The stories in What Burns examine the extremes of desire against a backdrop of family, class, and mortality.
In “Bliss,” a young man befriends the convicted felon who murdered his mother when he was only a child. In “Not Even Camping Is Like Camping Anymore,” a teenage boy fends off the advances of a five-year-old his mother babysits. And in “Dues,” a man discovers that everything he owns is borrowed from someone else—including his time on earth.

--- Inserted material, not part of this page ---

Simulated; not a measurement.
{"material": "amorphous Y₀.₇Ga₀.₃O₀.₉₁N₀.₃₉ on 4H-SiC", "family": "amorphous insulators on GaN and silicon carbide", "design": {"channel": "4H-SiC", "host": "Y", "guest": "Ga", "share": 0.3, "nitrogen": 0.3}, "what": "one cell of amorphous Y₀.₇Ga₀.₃O₀.₉₁N₀.₃₉", "formula": "Ga14Y32N18O42", "method": "Quenched from the melt with the learned potential PET-MAD, which also gave the vibrations, and relaxed with its cell in r²SCAN (our DFT code). The gap with vibrations is from one snapshot, so its difference from the gap at rest is noisy. A gap is at Γ. It passes over one filled level for every 20 anions, and up to as many empty ones that are spread over fewer than ten atoms. The optical permittivity is from r²SCAN in VASP.", "check_against_measurements": {"summary": "Barriers for holes were compared with 18 photoemission values from three groups, mostly of simple oxides on GaN. A change of insulator within one group's values was 0.63 eV off, against 1.03 eV for predicting no change, but among the metal oxides alone it was hardly better than predicting no change. Barriers for electrons failed the same check (1.6 eV off, no better than no change), and oxynitrides, the interface's own dipole and the other properties are unchecked.", "properties": {"barrier for holes": {"bar": "missed, with an error in a change of 0.63 eV, where 0.5 was allowed and predicting no change gives 1.03", "least_change_taken_as_resolved": "0.65 eV"}}, "failed": {"barrier for electrons": "an error in a change of 1.63 eV, against a bar of 0.50 and 1.60 for predicting no change"}}, "known_limit": "Against 12 measured cases on GaN and SiC, ten of this method's conduction edges were within about 0.8 eV, as often high as low. MgO's was about 3 eV too low, and that of an oxide of Al and Ti 1.5 eV too high. So a change in the barrier for electrons between insulators was no better than predicting none.", "caveats": ["By our own rule, a cell is partly crystallised if its cations' strongest Bragg peak is over half a perfect crystal's. Glassy ones have 0.15 to 0.4 of it, and some lie between.", "The hybrid's gaps of these glasses can miss those of real films by about 2 eV either way. Silica's is 9.9 eV against a measured 8.9 (Afanas'ev and Stesmans, 2000), and MgO's barriers on GaN are 2.3 eV for holes and 0.1 for electrons, against a measured 1.2 and 2.8 (Supardan and colleagues, 2019)."], "quench_ps": 13.8, "partly_crystallised": false, "density_g_cm3": 4.971, "optical_permittivity_zz": 4.282, "gap_ev": {"r2scan": 2.613, "hse06": 3.402, "dielectric_dependent_pbe0": 3.992, "dielectric_dependent_pbe0_with_vibrations": 3.927}, "cations": {"Ga": {"anions_around": 4.0, "median_bond_angstrom": 1.916}, "Y": {"anions_around": 6.062, "median_bond_angstrom": 2.316}}, "largest_force_left_ev_angstrom": 0.049, "structure_from_learned_potential": {"lattice_angstrom": [[11.699, 0.0, 0.0], [0.0, 11.699, 0.0], [0.0, 0.0, 11.699]], "sites_fractional": [["Ga", 0.41, 0.356, 0.0776], ["O", 0.1252, 0.5736, 0.3544], ["O", 0.2569, 0.9934, 0.7267], ["Ga", 0.0468, 0.04, 0.5205], ["Y", 0.6438, 0.0432, 0.3308], ["O", 0.7081, 0.4347, 0.5865], ["N", 0.4162, 0.2066, 0.6469], ["Y", 0.9613, 0.392, 0.9838], ["O", 0.5218, 0.2481, 0.1226], ["O", 0.6517, 0.4413, 0.221], ["O", 0.0563, 0.4717, 0.5553], ["O", 0.1192, 0.9615, 0.9498], ["O", 0.5775, 0.5296, 0.7747], ["N", 0.5881, 0.966, 0.153], ["Y", 0.0819, 0.2847, 0.5148], ["Ga", 0.9594, 0.3799, 0.2453], ["Y", 0.7743, 0.2765, 0.5307], ["O", 0.7981, 0.4963, 0.9791], ["Ga", 0.2533, 0.1337, 0.6541], ["Y", 0.8741, 0.8046, 0.2722], ["O", 0.9208, 0.6804, 0.429], ["Ga", 0.3612, 0.7695, 0.3429], ["Y", 0.5721, 0.8884, 0.9704], ["Y", 0.7247, 0.5491, 0.3719], ["Y", 0.3528, 0.0162, 0.4338], ["O", 0.5168, 0.0051, 0.5231], ["O", 0.2256, 0.1075, 0.1323], ["Y", 0.1345, 0.6225, 0.1682], ["N", 0.1316, 0.698, 0.735], ["O", 0.3081, 0.5489, 0.8269], ["N", 0.6575, 0.294, 0.9004], ["O", 0.4738, 0.7067, 0.645], ["Y", 0.3086, 0.9304, 0.8953], ["Ga", 0.1011, 0.1121, 0.0237], ["N", 0.5055, 0.8333, 0.3586], ["Y", 0.4713, 0.613, 0.8897], ["O", 0.9148, 0.8662, 0.7743], ["N", 0.6211, 0.2116, 0.4452], ["N", 0.0164, 0.885, 0.5431], ["Y", 0.1153, 0.7676, 0.426], ["Ga", 0.7622, 0.2056, 0.8224], ["O", 0.481, 0.4876, 0.0281], ["Ga", 0.5763, 0.8169, 0.2137], ["Y", 0.4341, 0.0767, 0.1223], ["Y", 0.5341, 0.3098, 0.3127], ["Y", 0.2223, 0.3607, 0.8565], ["O", 0.3664, 0.2873, 0.9422], ["Y", 0.8492, 0.7439, 0.6053], ["N", 0.5303, 0.7209, 0.0793], ["O", 0.8166, 0.9719, 0.3169], ["Y", 0.7422, 0.4525, 0.7922], ["Y", 0.5039, 0.5625, 0.194], ["Ga", 0.3277, 0.3351, 0.5956], ["O", 0.9301, 0.1517, 0.4795], ["Y", 0.7576, 0.669, 0.044], ["O", 0.2576, 0.3382, 0.4447], ["N", 0.8789, 0.4284, 0.375], ["O", 0.2875, 0.6991, 0.4732], ["O", 0.433, 0.8, 0.8721], ["O", 0.2477, 0.8906, 0.3381], ["N", 0.864, 0.0889, 0.8667], ["O", 0.8523, 0.6002, 0.7234], ["N", 0.3512, 0.3912, 0.225], ["N", 0.1952, 0.2897, 0.6832], ["N", 0.3282, 0.6583, 0.2313], ["O", 0.7134, 0.6964, 0.238], ["N", 0.6939, 0.157, 0.6787], ["O", 0.7211, 0.183, 0.2357], ["O", 0.7354, 0.8853, 0.6029], ["Y", 0.3033, 0.6482, 0.6539], ["N", 0.2141, 0.7224, 0.0158], ["Y", 0.8995, 0.9182, 0.9541], ["Y", 0.5021, 0.2075, 0.8371], ["Y", 0.0109, 0.5216, 0.7243], ["O", 0.8907, 0.29, 0.1296], ["Y", 0.1608, 0.9147, 0.1508], ["Y", 0.0883, 0.8891, 0.725], ["O", 0.4079, 0.1365, 0.3066], ["O", 0.0287, 0.4762, 0.1419], ["O", 0.9985, 0.0318, 0.1266], ["O", 0.0567, 0.264, 0.3038], ["O", 0.4604, 0.0458, 0.9274], ["O", 0.0638, 0.7838, 0.2482], ["O", 0.0929, 0.5017, 0.8974], ["Ga", 0.9885, 0.1924, 0.8104], ["Y", 0.5572, 0.5408, 0.5892], ["O", 0.3428, 0.9058, 0.0906], ["N", 0.0876, 0.239, 0.9336], ["Y", 0.8375, 0.0172, 0.6794], ["N", 0.1922, 0.1085, 0.4947], ["Ga", 0.3597, 0.7433, 0.0887], ["O", 0.7338, 0.8191, 0.9365], ["Y", 0.2413, 0.2405, 0.2787], ["Ga", 0.1808, 0.6438, 0.8814], ["Y", 0.7017, 0.3135, 0.0891], ["Ga", 0.9889, 0.5325, 0.4271], ["N", 0.904, 0.3339, 0.7769], ["O", 0.0254, 0.089, 0.6859], ["O", 0.8993, 0.7719, 0.0902], ["O", 0.3679, 0.4868, 0.5809], ["Ga", 0.5591, 0.1509, 0.5811], ["Y", 0.3096, 0.512, 0.3866], ["O", 0.5177, 0.5054, 0.3898], ["Y", 0.5736, 0.8238, 0.5444], ["Y", 0.9014, 0.1339, 0.2573], ["O", 0.6851, 0.6688, 0.514]]}, "structure_after_r2scan": {"lattice_angstrom": [[11.882, -0.331, -0.12], [-0.331, 11.497, 0.025], [-0.12, 0.025, 11.614]], "sites_fractional": [["Ga", 0.4344, 0.3642, 0.0724], ["O", 0.126, 0.5898, 0.3691], ["O", 0.244, 0.9961, 0.7333], ["Ga", 0.0458, 0.0357, 0.5236], ["Y", 0.6544, 0.031, 0.3181], ["O", 0.6604, 0.4047, 0.4869], ["N", 0.4141, 0.2103, 0.6398], ["Y", 0.969, 0.3847, 0.9871], ["O", 0.5326, 0.2539, 0.1372], ["O", 0.6453, 0.448, 0.2319], ["O", 0.05, 0.4645, 0.5569], ["O", 0.1109, 0.9547, 0.9409], ["O", 0.574, 0.4806, 0.7686], ["N", 0.5923, 0.9778, 0.139], ["Y", 0.0873, 0.2818, 0.5067], ["Ga", 0.9641, 0.3751, 0.2463], ["Y", 0.759, 0.2557, 0.4775], ["O", 0.8015, 0.4898, 0.9979], ["Ga", 0.2501, 0.1366, 0.6582], ["Y", 0.8805, 0.7994, 0.2733], ["O", 0.9046, 0.6695, 0.4275], ["Ga", 0.3717, 0.7927, 0.3432], ["Y", 0.5678, 0.8962, 0.9603], ["Y", 0.7308, 0.5468, 0.3762], ["Y", 0.3637, 0.0468, 0.4451], ["O", 0.4796, 0.9783, 0.5813], ["O", 0.2273, 0.1115, 0.1179], ["Y", 0.1384, 0.6281, 0.1761], ["N", 0.1396, 0.701, 0.7383], ["O", 0.3155, 0.5546, 0.8386], ["N", 0.6662, 0.2784, 0.9159], ["O", 0.4985, 0.6882, 0.6744], ["Y", 0.3046, 0.9272, 0.8937], ["Ga", 0.0996, 0.1059, 0.0146], ["N", 0.5214, 0.853, 0.355], ["Y", 0.489, 0.6114, 0.8742], ["O", 0.9023, 0.8573, 0.7673], ["N", 0.5837, 0.1622, 0.4369], ["N", 0.0148, 0.8766, 0.5418], ["Y", 0.1336, 0.7824, 0.4315], ["Ga", 0.7593, 0.197, 0.8246], ["O", 0.5227, 0.4933, 0.023], ["Ga", 0.5781, 0.824, 0.2046], ["Y", 0.4332, 0.0848, 0.1187], ["Y", 0.5232, 0.3165, 0.332], ["Y", 0.2276, 0.3632, 0.8595], ["O", 0.3763, 0.294, 0.94], ["Y", 0.8418, 0.7416, 0.6025], ["N", 0.5197, 0.7299, 0.0754], ["O", 0.8228, 0.964, 0.3049], ["Y", 0.7443, 0.4452, 0.8204], ["Y", 0.4998, 0.568, 0.2003], ["Ga", 0.3274, 0.341, 0.5934], ["O", 0.93, 0.1428, 0.4749], ["Y", 0.7421, 0.6627, 0.0525], ["O", 0.2626, 0.3445, 0.4361], ["N", 0.8819, 0.4233, 0.3682], ["O", 0.3096, 0.7232, 0.4856], ["O", 0.4207, 0.7962, 0.864], ["O", 0.2616, 0.9081, 0.3415], ["N", 0.859, 0.0813, 0.8633], ["O", 0.8459, 0.584, 0.7144], ["N", 0.36, 0.4079, 0.2066], ["N", 0.1988, 0.2943, 0.6835], ["N", 0.3283, 0.6724, 0.2388], ["O", 0.705, 0.7038, 0.2374], ["N", 0.696, 0.1613, 0.6708], ["O", 0.7501, 0.1988, 0.2843], ["O", 0.7343, 0.8887, 0.5828], ["Y", 0.3165, 0.6683, 0.6681], ["N", 0.2101, 0.7272, 0.0205], ["Y", 0.8907, 0.9081, 0.9495], ["Y", 0.5032, 0.2215, 0.8336], ["Y", 0.0057, 0.5143, 0.7239], ["O", 0.8934, 0.2803, 0.1291], ["Y", 0.1652, 0.9176, 0.1486], ["Y", 0.0797, 0.8867, 0.7326], ["O", 0.3865, 0.1575, 0.2954], ["O", 0.0487, 0.466, 0.1462], ["O", 0.0038, 0.0256, 0.1239], ["O", 0.0613, 0.2618, 0.3048], ["O", 0.4558, 0.0529, 0.9216], ["O", 0.068, 0.7894, 0.2539], ["O", 0.0971, 0.4979, 0.8956], ["Ga", 0.9836, 0.1934, 0.8102], ["Y", 0.5542, 0.5263, 0.5855], ["O", 0.3435, 0.9114, 0.0905], ["N", 0.0876, 0.2396, 0.9317], ["Y", 0.8351, 0.0212, 0.6712], ["N", 0.1904, 0.1079, 0.5], ["Ga", 0.3578, 0.7464, 0.0882], ["O", 0.7196, 0.8071, 0.9343], ["Y", 0.2412, 0.257, 0.2558], ["Ga", 0.1852, 0.6434, 0.8852], ["Y", 0.7084, 0.3213, 0.106], ["Ga", 0.9883, 0.5335, 0.4291], ["N", 0.9005, 0.3366, 0.7913], ["O", 0.0203, 0.0909, 0.6864], ["O", 0.8913, 0.7643, 0.0897], ["O", 0.36, 0.5007, 0.5874], ["Ga", 0.5539, 0.1303, 0.592], ["Y", 0.3098, 0.5304, 0.395], ["O", 0.4938, 0.5219, 0.3901], ["Y", 0.568, 0.8194, 0.5495], ["Y", 0.9161, 0.126, 0.2594], ["O", 0.6802, 0.6591, 0.5219]]}, "run_times": ["r²SCAN and HSE06 on the channel's crystal in our DFT code (8 atoms): 8 s on 16 vCPUs (Intel Xeon).", "melt, quench and vibrations of the glass with PET-MAD, 6 runs (106 atoms): 894 to 1,851 s each on 4 vCPUs (AMD EPYC, Intel Xeon).", "r²SCAN relaxation of the glass in our DFT code, 6 runs (106 atoms): 203 to 1,067 s each on 16 vCPUs (Intel Xeon).", "levels of the glass in our DFT code, once with HSE06 and twice with dielectric-dependent PBE0, 6 runs (106 atoms): 398 to 721 s each on 16 vCPUs (Intel Xeon).", "melt and quench of the insulator on the channel with PET-MAD, 10 runs (280 atoms): 864 to 1,593 s each on 16 vCPUs (AMD EPYC, Intel Xeon).", "r²SCAN relaxation of the stack in our DFT code, 10 runs (376 atoms): 306 to 758 s each on 16 vCPUs (Intel Xeon)."]}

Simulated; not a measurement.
{"step": "SiH3OC(CF3)(CHC(CF3)(O))* → hfac* + SiH3*", "abbreviations": {"hfac": "hexafluoroacetylacetonate, C5HO2F6"}, "face": "Cu(111)", "about": "Part of a network of reactions for the thermal atomic layer deposition of Cu on itself. The slab was cut from the crystal at rev-vdW-DF2's lattice (a = 3.608 Å), and is 6.2 Å thick, with its lowest 50% of atoms held. In rev-vdW-DF2's tests of this slab with Cl, CO and an adatom, a finer k-mesh than the energies' moved an energy of adsorption by up to 0.02 eV (1.4%), a wider cell (where the site was the same) by 0.03 eV (2.2%), and more held layers by 0.04 eV (3.0%), where the percentages are of those energies' mean size.", "method": "Plane-wave PAW DFT in our DFT code. rev-vdW-DF2 made the structures and vibrations, from starts that learned potentials proposed, and r²SCAN+rVV10, optB88-vdW and RPBE are single points on those structures. optB88-vdW is close kin to rev-vdW-DF2, so their agreement shows little, and RPBE has no dispersion, so it binds large fragments too weakly. A star marks what is adsorbed. Each fragment is alone in its cell on a clean face, where a film that grows is crowded and rough. Energies are electronic, with no zero-point energy unless they say so. The slab is Cu100, with its lowest 50 atoms held, in a cell of 1.41 nm² by 25 Å, with a dipole correction. Its k-mesh is 2×2 shifted for structures and 3×3 shifted for energies, which are extrapolated from a Gaussian smearing of 0.2 eV. Each energy had a search for lower electronic states. rev-vdW-DF2's also tested for a magnet, and the other methods have spin only where it found one. Reactants and products are each at their lowest found, and apart, from runs that aren't among those timed here. For a metal complex that any cycle doses, a whole silane, H2, O2, O3 and N2O, that is only among the forms in which it lands from the gas. Free molecules and solids were relaxed in rev-vdW-DF2 too, in cells and meshes of their own, and each method has one cutoff for them and the slab. Atoms count as bonded within 1.22 times the sum of their covalent radii plus 0.1 Å, and hollows of different stacking aren't told apart.", "search": "The learned potential PET-MAD began 18 scans and 40 guesses with the bonds half made, and refined the lowest, which it also tried at 24 other places. Another learned potential climbed from 32 copies of the lowest tops. DFT tried 4 of the lowest paths, and a lower one may exist. Moves between sites and conformers are taken to be faster than the step. One calculator jumped between all these structures, which is the likely cause of any warning on its trajectory's energy.", "known_errors": ["Against 15 barriers of small molecules on Ru, Rh, Ir and NiAl, derived from measurements (three are those of functionals that match molecular beams, one of them RPBE), the mean absolute error was 0.41 eV (46% of the mean size) in rev-vdW-DF2, 0.50 (55%) in r²SCAN+rVV10, 0.35 (39%) in optB88-vdW and 0.16 (18%) in RPBE. On average rev-vdW-DF2 put the 7 from the gas 0.56 eV (77%) too low, the 5 splittings on the surface 0.29 eV (31%) too low and the 3 recombinations 0.28 eV (22%) too high. In rev-vdW-DF2, 29 differences between them of over 0.2 eV (0.87 on average) were 58% off, and 86% had the right sign. So rev-vdW-DF2 missed our pass mark (0.2 eV and 25%, with differences under 50% off and 85% right in sign). RPBE met it. Trends between faces are barely tested. No measured case had a halogen, a precursor or a large ligand, or was on Mo or a silicide.", "A random 162 steps were searched again on PET-MAD alone, about three times as hard and from another seed. In rev-vdW-DF2 its top was over 0.1 eV lower (about 14% of a typical barrier) in 24, and that much higher in 11. Only 10 of the lower ones were converged saddles that lead to the products, and those were at most 0.5 eV lower.", "As a test of the program alone, VASP made r²SCAN+rVV10 single points on the same structures for 83 steps of smaller fragments without spin. Its barriers differed from our DFT code's by a mean 0.003 eV (0.5% of their mean size), and by at most 0.01."], "outcome": "The top is a saddle that was converged on DFT's forces, with a negative curvature along its mode. DFT relaxations from its two sides gave the structures before and after it.", "top_above_the_reactants_eV": {"rev-vdW-DF2": 0.51, "r²SCAN+rVV10": 0.59, "optB88-vdW": 0.65, "RPBE": -0.15, "range": "0.80 eV, 168% of their mean size (0.14 eV without RPBE)"}, "top_above_the_free_molecule_eV": {"rev-vdW-DF2": -0.28, "r²SCAN+rVV10": -0.9, "optB88-vdW": -0.3, "RPBE": 1.25, "range": "2.15 eV, 315% of their mean size (0.62 eV without RPBE)", "signs": "differ"}, "reaction_energy_eV": {"rev-vdW-DF2": 0.11, "r²SCAN+rVV10": 0.1, "optB88-vdW": 0.21, "RPBE": -0.61, "range": "0.82 eV, 318% of their mean size (0.11 eV without RPBE)", "signs": "differ"}, "rates": {"about": "By transition-state theory, at kT/h over the highest in free energy of the top and the two sides, with no tunnelling, diffusion or count of equivalent paths. Where two fragments meet, a constant is per site, and is to be multiplied by both coverages. The adsorbate's atoms vibrate harmonically on a rigid slab, with imaginary modes and those under 50 cm⁻¹ raised to that, which understates the entropy of what is loosely bound.", "°C": [200, 300, 400], "forward": {"rev-vdW-DF2_zero_point_change_to_the_top_eV": -0.03, "rev-vdW-DF2_prefactor_over_the_top_at_300_°C_per_s": "6.3e+12", "log10_rate_constant_per_s": {"rev-vdW-DF2": [7.7, 8.6, 9.2], "r²SCAN+rVV10": [6.8, 7.8, 8.6], "optB88-vdW": [6.2, 7.3, 8.2], "RPBE": [13.0, 13.1, 13.1], "range": [6.8, 5.8, 4.9], "range_without_RPBE": [1.5, 1.3, 1.0]}}, "backward": {"rev-vdW-DF2_zero_point_change_to_the_top_eV": 0.02, "rev-vdW-DF2_prefactor_over_the_top_at_300_°C_per_s": "4.1e+11", "log10_rate_constant_per_s": {"rev-vdW-DF2": [7.2, 8.0, 8.5], "r²SCAN+rVV10": [6.2, 7.1, 7.7], "optB88-vdW": [6.8, 7.6, 8.2], "RPBE": [4.9, 6.1, 7.0], "range": [2.3, 1.9, 1.5], "range_without_RPBE": [1.0, 0.9, 0.8]}}, "from_the_gas": {"about": "Of an ideal gas that is trapped at every collision, and then either leaves or takes this step, on 15 sites a nm².", "collisions_per_site_and_s_at_10_Pa": [5200.0, 4800.0, 4400.0], "log10_chance_per_collision": {"rev-vdW-DF2": [-2.8, -3.3, -3.6], "r²SCAN+rVV10": [0.0, 0.0, 0.0], "optB88-vdW": [-2.6, -3.1, -3.5], "RPBE": [-20.8, -18.1, -16.1], "range": [20.8, 18.1, 16.1], "range_without_RPBE": [2.8, 3.3, 3.6]}}}, "in_rev-vdW-DF2": {"apart": {"SiH3OC(CF3)(CHC(CF3)(O))*": "O to 2 Cu; C to 1 Cu (×2)", "hfac*": "O to 2 Cu (×2)", "SiH3*": "Si to 3 Cu; H to 1 Cu"}, "along_the_path": {"before": {"eV_against_the_top_on_the_structures_mesh": -0.43, "parting_O6–Si7_Å": 1.74, "bonded": "O to 1 Cu; Si to 2 Cu; H to 1 Cu (×2)"}, "top": {"eV_against_the_top_on_the_structures_mesh": 0.0, "parting_O6–Si7_Å": 2.33, "bonded": "O to 1 Cu; Si to 3 Cu; H to 1 Cu (×2)"}, "after": {"eV_against_the_top_on_the_structures_mesh": -0.41, "parting_O6–Si7_Å": 3.47, "bonded": "O to 1 Cu (×2); Si to 3 Cu; H to 1 Cu"}}, "at_the_top": {"bonds_to_the_slab_Å": {"O1–Cu(s)": [2.03], "Si7–Cu(s)": [2.32, 2.33, 2.47], "H8–Cu(s)": [1.68], "H10–Cu(s)": [1.69]}, "own_bonds_Å": {"O1–C2": 1.26, "C2–C3": 1.41, "C3–C5": 1.39, "C5–O6": 1.28, "Si7–H8": 1.62, "Si7–H9": 1.49, "Si7–H10": 1.62, "C5–C11": 1.54, "C11–F12": 1.35, "C11–F13": 1.36, "C11–F14": 1.35, "C2–C15": 1.55, "C15–F16": 1.37, "C15–F17": 1.34, "C15–F18": 1.35}, "bader_charge_e": -0.58, "bader_charges_e": {"O1": -1.12, "C2": 0.87, "C3": -0.03, "C5": 0.79, "O6": -1.14, "Si7": 1.89, "C11": 1.74, "F12": -0.63, "F13": -0.63, "F14": -0.63, "C15": 1.73, "F16": -0.63, "F17": -0.64, "F18": -0.62}, "work_function_eV": {"clean": 5.04, "with_it": 5.02}, "d_band_centre_of_the_bonded_atoms_when_clean_eV": -2.45, "largest_move_of_a_slab_atom_Å": 0.11, "wavenumbers_cm-1": "181i 20 23 33 37 42 45 67 86 105 134 181 186 218 235 254 275 287 306 327 414 422 455 488 502 511 544 549 630 638 691 694 709 737 776 811 915 1039 1055 1065 1115 1130 1131 1144 1158 1204 1251 1415 1431 1494 1519 1559 2176 3138", "structure_Å": "O1 0.00 0.00 2.11; C2 0.66 0.49 3.06; C3 0.50 1.76 3.66; H4 1.16 2.02 4.48; C5 -0.49 2.68 3.31; O6 -1.37 2.56 2.39; Si7 -3.36 3.64 1.82; H8 -2.19 4.74 1.67; H9 -3.97 3.95 3.14; H10 -3.53 2.03 1.71; C11 -0.53 3.99 4.11; F12 0.31 4.01 5.16; F13 -0.20 5.04 3.30; F14 -1.78 4.23 4.59; C15 1.81 -0.38 3.63; F16 3.00 0.01 3.08; F17 1.64 -1.68 3.32; F18 1.93 -0.28 4.97; Cu(s) 0.26 0.06 0.09; Cu(s) -2.26 4.58 0.00; Cu(s) -3.62 2.19 0.02; Cu(s) -4.87 4.48 0.05"}}, "notes": ["SiH3OC(CF3)(CHC(CF3)(O))* is taken as it lands from the gas, with no full bond from its Si to the slab. A form with one may be much lower, and may be the one in which it lands on another face.", "Whatever has over nine atoms other than H is in a wider cell than the rest. Each energy is taken against its own cell's clean slab.", "In RPBE the reactant lies above the free molecule at this structure, so that method's rates here mean little.", "In RPBE the top lies below the reactants or the products, so the barrier is only the rise to the higher of those."], "doubts": ["Some of these results are doubtful; see the notes after them."], "notes_on_the_results": {"doubts": ["On PET-MAD the molecule broke as it landed in 73 of 112 tries, so it probably also has a faster way to split than this one."]}, "run_times": ["a search for a fragment's poses with the learned potential PET-MAD (118 atoms): 3,020 s on 16 vCPUs (Intel Xeon).", "a search for a step's saddles with the learned potential PET-MAD (118 atoms): 2,929 s on 16 vCPUs (AMD EPYC).", "rev-vdW-DF2 search for a saddle and its ends in our DFT code, with the learned potential PET-MAD choosing the steps, 2 runs (118 atoms): 948 to 2,755 s each on 16 vCPUs (AMD EPYC, Intel Xeon).", "rev-vdW-DF2 relaxation of a slab in our DFT code (100 atoms): 52 s on 16 vCPUs (AMD EPYC).", "rev-vdW-DF2 single point on a slab in our DFT code, with a search for lower electronic states, 3 runs (100 to 118 atoms): 39 to 812 s each on 16 vCPUs (AMD EPYC, Intel Xeon).", "r²SCAN+rVV10 single point on a slab in our DFT code, with a search for lower electronic states, 2 runs (100 to 118 atoms): 264 to 1,493 s each on 16 vCPUs (AMD EPYC, Intel Xeon).", "optB88-vdW single point on a slab in our DFT code, with a search for lower electronic states, 2 runs (100 to 118 atoms): 194 to 408 s each on 16 vCPUs (Intel Xeon).", "RPBE single point on a slab in our DFT code, with a search for lower electronic states, 2 runs (100 to 118 atoms): 97 to 118 s each on 16 vCPUs (AMD EPYC, Intel Xeon).", "searches for saddles and their ends with a learned potential, and not DFT (118 atoms): 25 s on one shared H100.", "rev-vdW-DF2 force constants of an adsorbate by finite differences in our DFT code, 3 runs (118 atoms): 1,264 to 4,036 s each on 16 vCPUs (AMD EPYC, Intel Xeon)."]}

Walking the tightrope between tenderness and violence that has defined Peck’s work since the publication of his first novel, Martin and John, through his most recent, Night Soil, What Burns reveals Peck’s mastery of the short form.
PUBLISHERS WEEKLY
Peck (Night Soil) writes beautifully about desire in his first story collection. Some stories border on the absurd in a comical way, especially the two that open the book, "Not Even Camping Is Like Camping Anymore," about a wise-before-his-time five-year-old who is obsessed with his babysitter's teenage son, and "Bliss," about one man's experience attending a support group for those affected by murder who befriend their loved ones' murderers. The bulk of the stories are more sinister or violently shocking. In "Dues," for example, a man becomes obsessed with how everyone is condemned to repeat certain histories after a stranger attacks him. And in "Summer Beam," a novella split in two that ends the book which is perhaps the strongest in the collection a woman retreats to her family's vacation home to escape her dissolving marriage, only to find more pain waiting for her. While some stories veer a bit too much into the didactic, especially about the state of the world, Peck is best when writing confidently about the uncomfortable reality humans live in. This is an evocative collection.